Plus, she has an app.  I didn’t know that was a thing, but her publisher, Hachette, seems to think this is a good idea.  It doesn’t seem to be updated a lot — it doesn’t list The Rumor among her novels, for example, and the Recipes section is pretty thin for someone who writes paragraphs like the one I quoted (and she doesn’t seem to know how to spell the word kernel).  But, you know, it’s an app.

I want one.

Is writing fiction like solving a crossword puzzle?

That’s the thesis of this New York Times op-ed — the last, we are told, in its “Drafts” series about the craft of writing.  Not a great ending for the series. It’s not that there aren’t parallels between the two activities.  It’s that the parallels are trivial.  Sometimes it’s hard to get started solving a crossword puzzle.  Hey, same for novels!

The equivalent blank period in novel writing can, unfortunately, last months or even years, but the principles at work are just the same. There will be stretches in which the only characters you’re able to summon arrive faceless or, worse, voiceless. There will be whole seasons in which every plot idea you come up with collapses the moment it appears on your screen. These are the times when you’d start Googling law school application deadlines if it weren’t for the memory of that Saturday puzzle: Even a granite wall, studied with sufficient patience, reveals its cracks.

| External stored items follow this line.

Q: What does ML-r²SCAN give for trigonal KCuTe2Ir2S2(01-14) surface [P-3m1]?
A: The surface formation energy is 0.5 J m⁻².

Task: estimate the ML-r2SCAN+rVV10 result for Pnma Ru2Si(001) on F-43m BAs(110) (remark: this method failed a lab check).
Answer: work per unit area to separate the interface into two free surfaces 2.7 J m⁻²

Task: estimate the ML-r2SCAN+rVV10 result for amorphous Si0.928N0.072:H (31 at.% H, ρ = 1.817 g/cm³) (remark: a learned potential made the glass).
Answer: per-atom formation energy 0.1 eV atom⁻¹

Q: What does ML-r2SCAN and HSE06 give for Cu3VO6 [Cmc21]?
A: The low-frequency dielectric constant is 10.

Task: estimate the ML-r²SCAN result for the O_Rh + Rh_O antisite pair in tetragonal Tl2Si3Tc2RhO13 [P42/mnm] (charge: 0).
Answer: total energy change on exchanging the positions of two nearby atoms 6.0 eV

Task: estimate the ML-r²SCAN result for rhombohedral AuAg3TiO4 [R-3].
Answer: predicted bandgap energy 1.1 eV

Q: What does ML-r2SCAN+rVV10 give for YAlO3(100) [Pnma] with a BiOCl(001) [P4/nmm] overlayer (remark: this method failed a lab check)?
A: The work per unit area to separate the interface into two free surfaces is 0.5 J m⁻².

Q: What does ML-r²SCAN give for monoclinic HgAg14Zn7Ge7Te29 [C2/c] (remark: without LO-TO splitting)?
A: The highest Γ-point phonon frequency is 230 cm-1.

Task: estimate the ML-r2SCAN+rVV10 with HSE06 band edges result for SrWO4(112) [I41/a] covered by NaI(100) [Fm-3m].
Answer: band offset VBM(film) − VBM(substrate) 2.0 eV

Task: estimate the ML-r²SCAN result for the neutral V_{Sc} defect in L21 InScPt2 (Sc-rich).
Answer: defect formation energy 3.4 eV

Task: estimate the ML-r²SCAN result for triclinic silver(I) tungstate (Ag2WO4) [P-1].
Answer: incompressibility 65 GPa

Q: What does an ML model of a dielectric-dependent hybrid + spin-orbit coupling give for the β-Al0.75Ga1.25O3–β-AlIn0.5Ga0.5O3 heterointerface, strained to β-In0.5Ga1.5O3 (010) (remark: this method failed a lab check)?
A: The band offset CBM(second layer) − CBM(first layer) is -0.5 eV.

Q: What does ML-r2SCAN with HSE06 band edges give for the Ta_{La} defect in monoclinic La3SbO3 [C2/m] (in the growth that favours it most) (remark: further charges may be stable)?
A: The defect formation energy at mid-gap is 2.6 eV.

Q: What does ML-r2SCAN+rVV10 give for amorphous Ba-Te-As (37 at.% Te and 3 at.% As, balance Ba) (remark: a learned potential made the glass)?
A: The density is 5.1 g/cc.

Q: What does ML-r2SCAN+rVV10 give for orthorhombic rubidium cadmium bromide (RbCdBr3) [Pnma]?
A: The incompressibility is 24 GPa.

Q: What does ML-r2SCAN with HSE06's shift give for amorphous aluminum calcium silicon oxide (Al0.48Ca0.31Si0.21O1.45) (remark: a learned potential made the glass; this method failed a lab check)?
A: The predicted Tauc optical gap is 5.9 eV.

Task: estimate the ML-r2SCAN+rVV10 result for monoclinic ordered Ta0.25Nb0.75S2 [C2/m].
Answer: Drude plasma frequency 3.5 eV

Q: What does ML-r²SCAN give for amorphous Ge24P9Te67 (remark: a learned potential made the glass)?
A: The ε(0) is 27.

Q: What does ML-r²SCAN give for tetragonal Zn4PS2Br [I-4]?
A: The m_e* is 0.21 m0.

Task: estimate the ML model of the study of adsorption in HSE06 (starting from r2SCAN+rVV10's structures) result for tetragonal HgZr(1 0 1) surface [P4/mmm].
Answer: hybrid-DFT (HSE06) adsorption energy for *S -3.0 eV

Task: estimate the ML-HSE06 + spin-orbit coupling result for the Al0.9375Ga0.0625Sb–AlAs0.375Sb0.625 heterointerface, strained to In0.875Ga0.125As (001) (remark: this method failed a lab check).
Answer: band offset VBM(first layer) − VBM(second layer) 0.3 eV

Q: What does ML-r²SCAN give for orthorhombic CaSrSi [Cmmm]?
A: The r2SCAN-BTE orientationally averaged lattice thermal conductivity at 300 K in the isotopically pure limit is 2.6 W m⁻¹ K⁻¹.

Task: estimate the ML-r2SCAN+rVV10 result for WSe2(0001) [P63/mmc] with a Tm(10-10) [P63/mmc] overlayer (remark: this method failed a lab check).
Answer: work per unit area to separate the interface into two free surfaces 1.2 J m⁻²

Q: What does ML-r2SCAN with HSE06 band edges give for the O_{i} defect in orthorhombic Ho3O4I [Cmcm] (in the growth that favours it most) (remark: further charges may be stable)?
A: The defect formation energy at mid-gap is 1.5 eV.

Well, okay.  The principle at work is: both activities can be hard, especially when you’re getting started.  This is news?  What the author doesn’t discuss is the crucial difference between puzzles and novels: puzzles, by definition, have a single correct solution.  Novels?  Not so much.  And that’s why novels are a bit harder than the Saturday Times puzzle.

Fairly deep into the second draft of my novel, I have decided to make a fundamental change in a major character’s back story. Was this the correct solution to my narrative problem?  Has the novel gained more than it’s lost?  I have no idea.  And I can’t look in tomorrow’s Times to find out.  Because I’m the only one who can say whether the solution is correct.  And I may never be totally sure.